According to the text below about setting up PBSPro nodes, which command installs pdsh on the head node?

TEXT:
· · · ·

Make sure to change the name of the head node in the mom_priv.config.sample file.
The entire process can be broken down into these steps:
-
Get a minimum of two nodes, although three is recommended.
-
Install PBSPro from source on the head node
-
Configure the hostnames of all the hosts in the
/etc/hosts
file. -
Install pdsh on the head node by running
sudo apt install pdsh
-
Configure passwordless ssh by generating the rsa keys of the master and adding the public key as authorized_keys in all the nodes.
- On the master run ssh-keygen -t rsa
- Leave all options as default
- Now move the content of the file
~/.ssh/id_rsa.pub
to~/.ssh/authorized_keys
in all the nodes which you want to make as compute nodes. chmod -R 700 ~/.ssh
chmod 600 ~/.ssh/*
service ssh restart
Now you can try doing something like ssh hostname
and it should work without prompting you for the password.

· · · ·

SOURCE MATERIAL:
O16 0.00142 -0.00036 0.00458
O17 -0.00220 -0.00545 0.00132
O18 0.00248 -0.00660 0.00046
K1 -0.00014 0.00188 0.00036
K2 -0.00003 -0.00086 0.00225
K3 -0.00013 -0.00159 -0.00092
K4 -0.00004 -0.00047 0.00133
K5 0.00006 0.00121 0.00132
K6 -0.00134 -0.01051 0.00974
K7 0.00065 -0.00439 -0.00323
K8 -0.00042 -0.00295 -0.00206
K9 0.00062 -0.00004 -0.00257
Se1 0.00152 -0.00148 0.00288
Se2 0.00302 0.00142 0.00086
Se3 -0.00175 -0.00111 0.00341
Se4 -0.00030 0.00106 0.00215
Se5 0.00172 -0.19225 -0.16521
Se6 -0.00095 0.00322 -0.00541
Ag1 0.00120 -0.00048 0.00236
Ag2 0.00057 0.00001 0.00114
Ag3 -0.00101 0.00069 0.00047

O15 moved by 0.00214 0.00020 0.01484
O1 -0.00205 -0.00222 0.00562
O2 0.00113 0.00035 0.00420
O3 0.00067 0.00259 0.00870
O4 -0.00278 0.00203 0.00475
O5 -0.00249 -0.00064 0.00344
O6 0.00168 0.00224 0.00668
O7 0.00356 -0.00144 0.00522
O8 0.00008 0.00062 0.00286
O9 0.00160 0.00063 0.00487
O10 -0.00032 0.00079 0.00825
O11 -0.00082 -0.00216 0.00418
O12 0.00132 0.00011 0.00163
O13 -0.02183 0.00072 0.02362
O14 0.02063 0.00734 0.03054
O15 -0.00067 -0.16850 -0.36644
O16 0.00076 -0.00346 -0.01183
O17 0.00443 0.00433 -0.00637
O18 -0.00501 0.00507 -0.00691
K1 -0.00039 -0.00426 -0.00159
K2 0.00040 -0.00033 -0.00572
K3 -0.00023 0.00411 -0.00273
K4 -0.00017 -0.00037 -0.00330
K5 -0.00014 0.00002 -0.00129
K6 -0.00033 -0.00488 0.00995
K7 -0.00003 -0.00019 0.01171
K8 0.00161 0.00322 0.00866
K9 -0.00024 -0.00465 0.00957
Se1 0.00136 -0.00028 -0.00879
Se2 0.00057 -0.00072 -0.00776
Se3 -0.00082 -0.00300 -0.00412
Se4 -0.00073 0.00283 -0.00769
Se5 -0.00095 0.16215 0.27605
Se6 0.00074 -0.00092 0.01520
Ag1 0.00118 -0.00038 -0.00285
Ag2 -0.00038 -0.00124 -0.00263
Ag3 -0.00128 0.00051 -0.00571

O15 moved by -0.00214 -0.00020 -0.01484
O1 -0.00003 0.00243 -0.00426
O2 -0.00220 0.00004 -0.00285
O3 0.00001 -0.00182 -0.00876
O4 -0.00024 0.00013 -0.00270
O5 -0.00304 0.00006 -0.00280
O6 -0.00152 -0.00161 -0.00443
O7 -0.00406 0.00079 -0.00777
O8 0.00251 -0.00280 -0.00423
O9 0.00385 0.00053 -0.00573
O10 0.00015 -0.00203 -0.00853
O11 0.00130 0.00189 -0.00506
O12 -0.00197 0.00043 -0.00390
O13 0.02056 -0.00161 -0.02317
O14 -0.01938 -0.00904 -0.02832
O15 0.00108 0.15070 0.34620
O16 0.00003 0.00609 0.01169
O17 -0.00378 -0.00313 0.00681
O18 0.00414 -0.00276 0.00598
K1 0.00034 0.00400 0.00024
K2 -0.00008 -0.00084 0.00598
K3 -0.00044 -0.00449 0.00194
K4 -0.00001 -0.00057 0.00341
K5 0.00022 0.00089 0.00154
K6 0.00037 0.00582 -0.00940
K7 -0.00017 -0.00009 -0.01170
K8 -0.00106 -0.00393 -0.00928
K9 0.00065 0.00430 -0.00974
Se1 0.00170 -0.00196 0.00871
Se2 0.00284 0.00223 0.00415
Se3 -0.00269 0.00115 0.00815
Se4 0.00004 0.00076 0.00812
Se5 -0.00019 -0.14411 -0.25630
Se6 -0.00041 -0.00231 -0.01492
Ag1 0.00131 -0.00056 0.00484
Ag2 0.00103 0.00068 0.00290
Ag3 -0.00080 0.00075 0.00318

O16 moved by 0.01500 0.00003 0.00000
O1 -0.00101 0.00016 0.00053
O2 -0.00064 0.00018 0.00059
O3 0.00041 0.00059 -0.00041
O4 -0.00149 0.00122 0.00101
O5 -0.00223 -0.00013 -0.00069
O6 0.00194 0.00010 0.00280
O7 -0.00046 -0.00029 -0.00161
O8 0.00131 -0.00105 -0.00083
O9 0.00261 0.00052 -0.00044
O10 0.00025 -0.00060 0.00008
O11 0.00020 -0.00014 -0.00047
O12 -0.00020 0.00031 -0.00107
O13 0.00101 0.00089 -0.00006
O14 0.00138 -0.00320 0.00079
O15 0.00040 -0.00221 0.00060
O16 -0.06188 0.00366 0.00707
O17 0.00244 -0.01370 -0.02760
O18 -0.00168 0.01783 0.02615
K1 0.00129 0.00088 -0.00171
K2 0.00005 -0.00059 0.00028
K3 0.00132 0.00061 0.00083
K4 -0.00010 -0.00048 0.00009
K5 0.00099 0.00053 0.00012
K6 -0.00102 0.00019 0.00047
K7 0.00205 0.00037 -0.00060
K8 -0.00142 -0.00011 0.00010
K9 0.00255 -0.00096 0.00030
Se1 0.00160 -0.00107 0.00028
Se2 0.00085 -0.00006 -0.00152
Se3 -0.00151 -0.00099 0.00216
Se4 -0.00031 0.00177 0.00022
Se5 -0.00216 0.00269 -0.00060
Se6 0.05284 -0.00684 -0.00687
Ag1 0.00139 -0.00043 0.00106
Ag2 0.00034 -0.00026 0.00015
Ag3 -0.00106 0.00063 -0.00120

O16 moved by -0.01500 -0.00003 0.00000
O1 -0.00107 0.00005 0.00085
O2 -0.00044 0.00021 0.00077
O3 0.00028 0.00018 0.00038
O4 -0.00155 0.00096 0.00107
O5 -0.00328 -0.00045 0.00137
O6 -0.00176 0.00050 -0.00042
O7 -0.00001 -0.00036 -0.00091
O8 0.00127 -0.00112 -0.00051
O9 0.00283 0.00065 -0.00039
O10 -0.00042 -0.00062 -0.00031
O11 0.00028 -0.00013 -0.00037
O12 -0.00044 0.00024 -0.00117
O13 -0.00171 -0.00204 -0.00016
O14 -0.00077 0.00091 0.00026
O15 -0.00129 -0.00001 0.00009
O16 0.06328 -0.00274 -0.00857
O17 -0.00191 0.01475 0.02742
O18 0.00094 -0.01563 -0.02766
K1 -0.00132 -0.00105 0.00027
K2 0.00026 -0.00060 -0.00001
K3 -0.00200 -0.00105 -0.00168
K4 -0.00008 -0.00046 -0.00001
K5 -0.00091 0.00037 0.00011
K6 0.00097 0.00017 0.00053
K7 -0.00222 -0.00070 0.00070
K8 0.00209 -0.00003 0.00005
K9 -0.00254 0.00088 -0.00048
Se1 0.00146 -0.00116 -0.00040
Se2 0.00254 0.00154 -0.00217
Se3 -0.00200 -0.00086 0.00186
Se4 -0.00039 0.00183 0.00017
Se5 0.00226 0.00057 0.00010
Se6 -0.05273 0.00540 0.00960
Ag1 0.00110 -0.00052 0.00090
Ag2 0.00031 -0.00030 0.00010
Ag3 -0.00102 0.00063 -0.00136

O16 moved by 0.00143 0.01493 0.00000
O1 -0.00131 -0.00049 0.00201
O2 -0.00014 0.00015 0.00162
O3 0.00049 0.00229 0.00152
O4 -0.00151 0.00107 0.00276
O5 -0.00340 -0.00151 0.00237
O6 0.00069 -0.00126 0.00273
O7 0.00095 0.00196 0.00233
O8 0.00082 -0.00029 0.00109
O9 0.00317 0.00065 0.00037
O10 0.00010 0.00007 0.00260
O11 -0.00010 -0.00090 0.00128
O12 0.00018 0.00032 0.00009
O13 0.00219 0.00545 -0.00123
O14 -0.00261 0.00662 -0.00042
O15 -0.00146 0.00055 -0.00425
O16 -0.00240 -0.16341 -0.15397
O17 -0.00654 -0.03130 -0.00999
O18 0.01002 -0.02519 -0.00166
K1 0.00128 0.01058 -0.00992
K2 0.00014 -0.00135 -0.00104
K3 0.00042 0.00265 0.00171
K4 -0.00013 -0.00047 -0.00122
K5 0.00023 0.00072 -0.00198
K6 0.00009 -0.00180 -0.00054
K7 -0.00048 -0.00019 0.00248
K8 0.00014 0.00130 0.00059
K9 -0.00051 0.00417 0.00313
Se1 0.00149 -0.00039 -0.00197
Se2 0.00170 0.00094 -0.00319
Se3 -0.00307 -0.00159 -0.00064
Se4 -0.00033 0.00215 -0.00270
Se5 0.00115 -0.00321 0.00527
Se6 -0.00150 0.19222 0.16504
Ag1 0.00122 -0.00053 -0.00075
Ag2 0.00008 -0.00057 -0.00087
Ag3 -0.00099 0.00064 -0.00264

O16 moved by -0.00143 -0.01493 0.00000
O1 -0.00077 0.00071 -0.00064
O2 -0.00093 0.00024 -0.00027
O3 0.00019 -0.00152 -0.00156
O4 -0.00151 0.00108 -0.00071
O5 -0.00214 0.00092 -0.00173
O6 -0.00054 0.00188 -0.00050
O7 -0.00143 -0.00263 -0.00500
O8 0.00178 -0.00192 -0.00247
O9 0.00224 0.00050 -0.00122
O10 -0.00026 -0.00129 -0.00285
O11 0.00058 0.00063 -0.00215
O12 -0.00082 0.00023 -0.00235
O13 -0.00286 -0.00661 0.00105
O14 0.00319 -0.00884 0.00151
O15 0.00057 -0.00275 0.00503
O16 0.00256 0.16809 0.16156
O17 0.00732 0.03290 0.01075
O18 -0.01099 0.02785 0.00102
K1 -0.00139 -0.01120 0.00912
K2 0.00018 0.00016 0.00132
K3 -0.00104 -0.00288 -0.00220
K4 -0.00004 -0.00046 0.00133
K5 -0.00015 0.00018 0.00223
K6 -0.00015 0.00215 0.00156
K7 0.00039 0.00047 -0.00276
K8 0.00053 -0.00142 -0.00044
K9 0.00100 -0.00430 -0.00334
Se1 0.00157 -0.00186 0.00189
Se2 0.00170 0.00059 -0.00042
Se3 -0.00040 -0.00023 0.00474
Se4 -0.00036 0.00144 0.00312
Se5 -0.00106 0.00640 -0.00588
Se6 0.00235 -0.19872 -0.17371
Ag1 0.00128 -0.00041 0.00273
Ag2 0.00057 0.00001 0.00114
Ag3 -0.00109 0.00063 0.00011

O16 moved by 0.00214 0.00020 0.01484
O1 -0.00209 -0.00193 0.00530
O2 0.00110 0.00004 0.00343
O3 0.00011 0.00179 0.00836
O4 -0.00273 0.00279 0.00457
O5 -0.00389 -0.00025 0.00563
O6 0.00390 -0.00082 0.00762
O7 0.00136 0.00159 0.00428
O8 0.00002 -0.00014 0.00304
O9 0.00299 0.00023 0.00270
O10 0.00024 0.00160 0.00859
O11 -0.00078 -0.00245 0.00451
O12 0.00135 0.00042 0.00240
O13 0.00376 0.00313 -0.00671
O14 -0.00427 0.00277 -0.00594
O15 -0.00008 -0.00590 -0.01136
O16 -0.00114 -0.15046 -0.34584
O17 -0.02057 0.00161 0.02326
O18 0.01925 0.00905 0.02836
K1 -0.00041 -0.00573 0.00921
K2 -0.00002 -0.00103 -0.00126
K3 0.00106 0.00362 0.00891
K4 -0.00017 -0.00037 -0.00330
K5 0.00028 0.00070 -0.00571
K6 -0.00039 -0.00393 -0.00043
K7 -0.00051 -0.00453 0.00964
K8 0.00044 0.00421 -0.00227
K9 0.00031 -0.00014 0.01161
Se1 0.00114 -0.00008 -0.00794
Se2 0.00264 -0.00132 -0.00794
Se3 -0.00288 -0.00240 -0.00393
Se4 -0.00051 0.00262 -0.00854
Se5 0.00061 0.00232 0.01478
Se6 0.00040 0.14410 0.25616
Ag1 0.00101 -0.00059 -0.00345
Ag2 -0.00038 -0.00124 -0.00263
Ag3 -0.00110 0.00072 -0.00511

O16 moved by -0.00214 -0.00020 -0.01484
O1 0.00001 0.00214 -0.00394
O2 -0.00218 0.00035 -0.00209
O3 0.00058 -0.00102 -0.00842
O4 -0.00030 -0.00063 -0.00252
O5 -0.00164 -0.00034 -0.00497
O6 -0.00372 0.00141 -0.00537
O7 -0.00184 -0.00226 -0.00683
O8 0.00256 -0.00204 -0.00441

· · · ·

SOLUTION TO THE PROBLEM:
sudo apt install pdsh